Three months into the marriage, she admitted, “I married the wrong man.” But she kept her fears to herself and chose to ignore that little voice in her head that kept warning her to get out of this hurtful relationship. “I will stay,” she said. “I’m in this union for the long haul; who knows? Maybe if I work harder to keep him interested in me, he’d change and save our marriage.”
She put on a brave face and continued with the charade. In public, they seemed like the perfect couple. He would put his arms around her and was ever mindful of her presence but the moment they were alone, sometimes in the privacy of their car, he would ignore her and act as if he was in the company of a hired escort and therefore do not owe her any of his time or explanation. Why didn’t she see through him? How could she be so naïve and vulnerable? She was blinded by love.
Another was wooed and won over by his chivalrous traits and generosity, “I am all yours,” he said. When she agreed to sleep with him, and after getting pregnant, she discovered that he was married and had a wife, five children, three dogs and a parakeet. She was deceived by love.
These are some of the stories that happened to my peers. We never learn, do we? I thought that the tragic heroines that we studied in school and read in novels would serve as lessons in real life. Apparently not. Reading only gave us a detached feeling that “It can happen to others but not to me, pas moi, not me.”
In ballet, there too exists a fraternity of tragic heroines who were, as they say, “betrayed, tricked or jilted” by love.
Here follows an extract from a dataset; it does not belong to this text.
First-principles data

When Mg2CdP2 [P3m1] is calculated with GLLB-SC, the electron effective mass is 0.28 m0. When TiSi2C3 [P3m1] (+1% biaxial strain in the (10-10) plane, other dimensions held) is calculated with r2SCAN, the energy relative to the unstrained structure is 3.416 meV atom⁻¹ and the average in-plane normal stress (+ tensile, − compressive) is 4.914 GPa. When Sc3Ag2Zn [P4/mmm] is calculated with PBEsol, the C33 is 116.3 GPa, the C44 is 55.94 GPa, the Voigt-Reuss-Hill Poisson ratio ν_VRH is 0.313, the longitudinal sound speed in the polycrystalline material is 4.778 km/s, the transverse acoustic velocity vT in polycrystalline form is 2.491 km/s and the θD from elastic constants is 311.6 K. When Nb2Pt [I4/mcm] (+0.8% biaxial strain in the (001) plane) is calculated with PBEsol, the mean density of states in a window of roughly ±0.2 eV centred on EF is 0.948 states/eV per atom, the energy relative to the unstrained structure is 3.008 meV atom⁻¹ and the average in-plane normal stress (+ tensile, − compressive) is 3.501 GPa. When ZrZnCu [P-6m2] (on the lattice of ZrAuCu) is calculated with HSE06, the theoretical E_gap is 0.00 eV. We ran HISS on Sn2SiGe2 [R3m] (at 2 GPa) and found that its mean density of states in a window of roughly ±0.2 eV centred on EF is 0.032 states/eV per atom. We ran optB88-vdW on CaZn2SiGe [Cmcm] and found that its mean density of states in a window of roughly ±0.4 eV centred on EF is 0.252 states/eV per atom. We ran r2SCAN on Nb2W3Cr4 [P-3m1] and found that its V/N is 14.4 Å3/atom. We ran PBEsol on WMo2 [P4/nmm] (on the lattice of TaMo2) and found that its electron-phonon resistivity at 300 K is 7.0 micro-ohm cm. When MgCdHgSe3 [P-4m2] is calculated with PBEsol, the theoretical Eg (direct) is 0.465 eV. When K2SnTeO6 [R3] is calculated with r2SCAN, the ΔHf is -1.67 eV/atom. When antiperovskite Ca3SnO is calculated with r2SCAN (remark: doubtful: the gap is so narrow that the bands may be crossed or inverted), the theoretical E_gap is 0.14 eV.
Computed values

We ran r²SCAN on ZrTiC in R3m and found that its magnetic moment is 0.00 μB/atom.
When the (100) surface of HgAl2O4 in Fd-3m is calculated with r²SCAN, the ionization potential is 5.73 eV.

Their passion and commitment were so intense that they’d rather choose death than live without this scoundrel of a lover. A song I remember also celebrated it with oxymoronic lyrics: “Fools rush in so here I am, very glad to be unhappy.”
There was Giselle, the village girl who was heartbroken after being fooled by man who masqueraded as a commoner when he was in fact an aristocrat. She became the laughing stock of her peer, the whole village in fact.
There was Juliet Capulet who fell in love with Romeo Montague, the right man from the wrong side and they both met a tragic end.
The Japanese geisha, Cio-cio-san, known as Madame Butterfly, who didn’t check into the marital status of this navy officer who turned out to be a jerk and was out for a quick romance but nothing more serious or permanent than that.
There was Swan Lake’s Odette who fell in love with a prince who was hoodwinked by Odille, a look-alike of Odette, consequently the lovers cursed for eternity.
A young girl, Tatyana, fell in love with the cynical man-about-town, Onegin. He spurned her. Tatyana ended up marrying an older man. When Onegin returned into her life, granting that Tatyana still carried a torch for him, she chose to remain faithful to her husband, forever pining for her lost love.
In ballet, each story was filled with ardor with emotionally charged pas de deux that could set one in a state of melancholia. Where else can one interpret the agony of struggling to survive a one-sided love affair?
And so we watched these heroines come to a miserable end: Giselle dragged a sword around the stage, Cio-cio-san plunged a knife into her chest, Juliet ended her life with a dagger and Odette went into a dramatic death sequel. Was death the price to pay for love?
Oh so sad, like art imitating life.
I am willing to clutch my chest, heave deep sighs of sympathy and give my frenzied applause and shouts of “bravissima” to these tragidiennes but when the curtain drops, I would rather be in a real life love story where copious tears are shed out of strength of character, of joy and gratitude.
Yesterday, our favorite pilgrimage chaplain, Father Dave Concepcion, gave us a timely reminder: “Take charge of your life. Don’t allow anyone to take control of it.”
Let us celebrate the other type of heroine, the courageous woman, which all of us can be. She ran the full race and danced just as charmingly and graciously well, even after.